Being Bound by An Operating Agreement You Did Not Sign
In a
recent decision, the Federal District Court for the Western District of
Kentucky considered and rejected the assertion that a member of an LLC was not
bound by its operating agreement because they had not signed it. Pure Marketing, LLC v. Got Matcha Premium
Tea Co., LLC, 2020 WL 234658 (W.D. Ky. Jan. 15, 2020).
The
back story of this decision is important. Pure Marketing, pursuant to a
contribution agreement, made an investment in Got Matcha, becoming a member
therein. The substantive rights of Pure Marketing were determined under the Got
Motcha operating agreement. However, in connection with this suit, Pure Marketing
apparently desired to avoid application of that operating agreement, or bring
any claims under it, because it contained an arbitration clause. Pure Marketing
asserted that it was not bound by the operating agreement because it never
signed it.
The
court first determined that any rights held by Pure Marketing were determined
under the operating agreement, and not the contribution agreement; all parties had
fully performed on it.
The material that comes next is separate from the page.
Within r2SCAN+rVV10, orthorhombic Zn2InNbN4 (space group #31) is found to have an E_f of -0.54 eV per atom. TcSb2 (space group Pnnm) was studied in r2SCAN meta-GGA, where its E_f equals -0.06 eV per atom. Within r2SCAN meta-GGA, triclinic Be2Ga2V6O20·H2O (space group #1) is found to have an E_f of -2.32 eV per atom. Within r2SCAN meta-GGA, monoclinic ErCo3Si2 (space group #12) is found to have an E_f of -0.57 eV per atom. Within r2SCAN+rVV10, SrSnAs2 (space group C2/c) is found to have an E_f of -0.73 eV per atom. tetragonal BaSi2S5 (space group #122) was studied in r2SCAN meta-GGA, where its E_f equals -1.29 eV per atom. Within r2SCAN+rVV10, monoclinic Si2Se3S (space group #5) is found to have an E_f of -0.56 eV per atom. Al3SbP2 (space group P-421m) was studied in r2SCAN+rVV10, where its E_f equals -0.51 eV per atom. In experiments on Zn3N2 (cubic D5_3 type, Ia-3), the formation enthalpy is -22.2 kJ/mol (298 K). hexagonal zinc nitride (space group #186) was studied in r2SCAN meta-GGA, where its E_f equals 0.03 eV per atom. orthorhombic Sc3TaO7 (space group #63) was studied in r2SCAN meta-GGA, where its E_f equals -3.54 eV per atom. tetragonal ZrSiBr2F6 (space group #113) was studied in r2SCAN meta-GGA, where its E_f equals -3.06 eV per atom. Within r2SCAN+rVV10, Sr2Ir3O8 (space group P4132) is found to have an E_f of -1.42 eV per atom. Within r2SCAN meta-GGA, monoclinic CeTh2C6 (space group #15) is found to have an E_f of -0.36 eV per atom. Within r2SCAN+rVV10, orthorhombic CdZnBe2Te4 (space group #31) is found to have an E_f of -0.46 eV per atom. In the lab, TiAl3 (I4/mmm) shows a formation enthalpy of -145.6 kJ/mol (300 K). L12 TiAl3 (space group Pm-3m) was studied in r2SCAN meta-GGA, where its E_f equals -0.41 eV per atom. Within HSE06 hybrid DFT, Ti3GeO8 (space group C2/m) is found to have an E_f of -2.81 eV per atom. NbPtAl (space group Cmcm) was studied in r2SCAN meta-GGA, where its E_f equals -0.82 eV per atom. rhombohedral Li6AcSb3 (space group #166) was studied in r2SCAN+rVV10, where its E_f equals -0.90 eV per atom. Within HSE06 hybrid DFT, hexagonal boron monoselenide (space group #194) is found to have an E_f of -0.21 eV per atom. Within r2SCAN meta-GGA, tetragonal W4Mo (space group #139) is found to have an E_f of 0.00 eV per atom. Within r2SCAN meta-GGA, Ti6Al4N3 (space group R-3m) is found to have an E_f of -1.17 eV per atom. Within HSEsol, rhombohedral NaAcMg4Zn12N12 (space group #146) is found to have an E_f of -0.27 eV per atom. rhombohedral ScZr3C3N (space group #160) was studied in r2SCAN meta-GGA, where its E_f equals -1.23 eV per atom. Lu4Ni3Si3I (space group Pmm2) was studied in r2SCAN meta-GGA, where its E_f equals -0.78 eV per atom. Within DFT (PBEsol), orthorhombic Ni2PtN (space group #63) is found to have an E_f of 0.21 eV per atom. Within r2SCAN+rVV10, rhombohedral CsDySe2 (space group #166) is found to have an E_f of -2.04 eV per atom. As measured, MoSe2 (P63/mmc) has a formation enthalpy of -234.2 kJ/mol (powder, 298.15 K, fluorine-combustion calorimetry). MoSe2 (space group R3m) was studied in HSE06+D3, where its E_f equals -0.76 eV per atom. Within r2SCAN+rVV10, tetragonal Lu3Pd4 (space group #139) is found to have an E_f of -0.92 eV per atom. Ra3Si2Te2 (space group P2/c) was studied in r2SCANh, where its E_f equals -1.24 eV per atom. Within r2SCAN meta-GGA, trigonal VCrSnSb (space group #156) is found to have an E_f of 0.03 eV per atom. Within r2SCAN meta-GGA, monoclinic Co5NiPt2 (space group #10) is found to have an E_f of -0.06 eV per atom. monoclinic LuWN3 (space group #15) (no spin) was studied in r2SCAN meta-GGA, where its E_f equals -1.16 eV per atom.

Ultimately, the suit would be dismissed. In the course
of doing so, the court, in reliance upon KRS § 275.275(3) and Del. Code Ann. tit.
6, § 18-101(9), would reject the assertion that a signature is necessary in an
operating agreement to be bound thereby. Rather, “any member of an LLC,
original or subsequently admitted, is bound by the terms of an operating
agreement regardless of whether the party signed said agreement.”